At the same meeting, it also emerged that NRM lawmakers Sempala Mbuga (Nakaseke South), Beatrice Rusaniya (Kiruhura Woman), Boaz Kafuda (Busongora South), Sara Nakawunde (Mpigi Woman), Godfrey Lubega (Kassanda North) and Onyango Kakoba (Buikwe North) had met Museveni at Rwakitura and were forced to append their signatures on a letter to the speaker demanding their signatures to be withdrawn.

It is these tricky issues, coupled with immense pressure from Museveni, that forced Kadaga to do what the petitioners now call “betrayal”. An MP who attended this meeting told us that the speaker also cited possible political consequences if she recalled the House— arguing that the stakes were not only too deadly for her but for the country at large.

In delivering her ruling on the petition, Kadaga skillfully avoided any pronouncement on Article 95 (5) of the Constitution that provides for the special session of Parliament to be recalled—giving the petitioners leeway for a court redress, which according to sources, she doesn’t want.

In fact an MP, who is close to her, and was part of the petition process, has told us that shortly after she delivered her ruling on Thursday, January 17, Kadaga personally called the petitioners and tried to dissuade them from going to the Constitutional court for an interpretation of her ruling.

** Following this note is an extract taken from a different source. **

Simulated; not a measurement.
{"formula": "Ba2Au5Al5", "space_group": "Amm2", "property": "Bader charges", "method": {"name": "r²SCAN, with Bader's analysis of the density", "program": "our DFT code", "known_error": "In our tests on over 100 crystals, our DFT code's and VASP's mean charges of an element differed by 0.01 e in the median, and by about 0.3 e at most, in perchlorates, where our DFT code's match a calculation with all the electrons."}, "notes": ["Sites are numbered by element in the order of the structure's list, and are given only where an element's atoms differ by 0.05 e or more.", "A Bader charge is not an oxidation state: in a salt it's usually smaller, and in an alloy it also counts how the atoms share the space.", "Our own script averages the atoms' charges, and gives any maximum of the density on a bond between two like atoms of a non-metal or metalloid to those atoms.", "Electrons between the atoms, as in an electride, count as an atom's unless the density has a maximum there.", "The values leave out spin–orbit coupling."], "values": {"mean_charges_e": {"Ba": 1.3, "Au": -1.99, "Al": 1.47}, "charges_of_unlike_sites_e": {"Au1": -1.95, "Au2": -1.74, "Au3": -2.27, "Al1": 0.86, "Al2": 1.62}, "mean_basin_volumes_Å3": {"Ba": 26.4, "Au": 31.2, "Al": 9.7}}, "structure": {"cell": {"a": 5.553, "b": 11.03, "c": 8.402}, "sites": [["Ba", "2a", 0, 0, 0], ["Ba", "2b", 0.5, 0, 0.3276], ["Au", "2a", 0, 0, 0.596], ["Au", "4d", 0, 0.1942, 0.3598], ["Au", "4e", 0.5, 0.1897, 0.9289], ["Al", "2b", 0.5, 0, 0.7469], ["Al", "8f", 0.2489, 0.2016, 0.6446]], "relaxed_in": "r²SCAN", "starting_structure": "a calculated one, made by putting other elements into a structure from the Materials Project or the Crystallography Open Database and relaxing it with the learned potential PET-OMat"}, "ground_state": {"method": "r²SCAN", "program": "our DFT code", "energy_above_hull_meV_per_atom": 0, "magnetic_order": "none"}, "run_times": {"this_property": ["Our DFT code, r²SCAN single point with Bader charges (12 atoms, 360 k-points): 21 s on 16 vCPUs (AMD EPYC)."]}}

“Certainly this is a tricky situation. The Speaker is our friend, and I don’t envisage a situation where our colleagues are going to take her to court. It cannot happen,” said Patrick Nsanja (Ntenjeru South).

Mwiru shares the same opinion: “Given the pressure that our petition has caused, we cannot continue complicating matters for Madam Speaker.”

Last Friday, some of the petitioners met at Parliament agreed that for the good of the speaker, it was not necessary to take her ruling to the Constitutional court. The few MPs who attended the meeting included Nsanja, Nalubega, Ssemujju, Karuhanga and Muwanga Kivumbi. But some petitioners like Sseggona and Niwagaba still insist on court action to stop this “bad precedent”. The petitioners will seek consensus this morning, when they all meet Parliament.

Can Kadaga bounce back?

Livingstone Okello-Okello, former Chwa MP: “I am very sympathetic to Kadaga. The decision she took was highly regrettable. In those petitioners, she had a constituency that believed in her. She has now abandoned them—shifting to the NRM caucus—something that will render Parliament ineffective.

I remember, I used to tell my friend James Wapakhabulo (former speaker) whenever he faced situations like these, that shifting to what Museveni wants cannot save him politically. And I don’t think what Kadaga has done will save her from Museveni. I think her political career has been damaged.” Ben Wacha, former Oyam North MP:

“I was surprised by her decision. Once you have appended your signature, you cannot withdraw it. It is illogical for anyone to withdraw signatures because it put parliamentary work in a difficult position. Her decision means that MPs will now withdraw signatures from parliamentary reports. But I also appreciate the circumstances under which she was working. If you have a head of state who warns you of serious consequences if you recall Parliament, what do you do?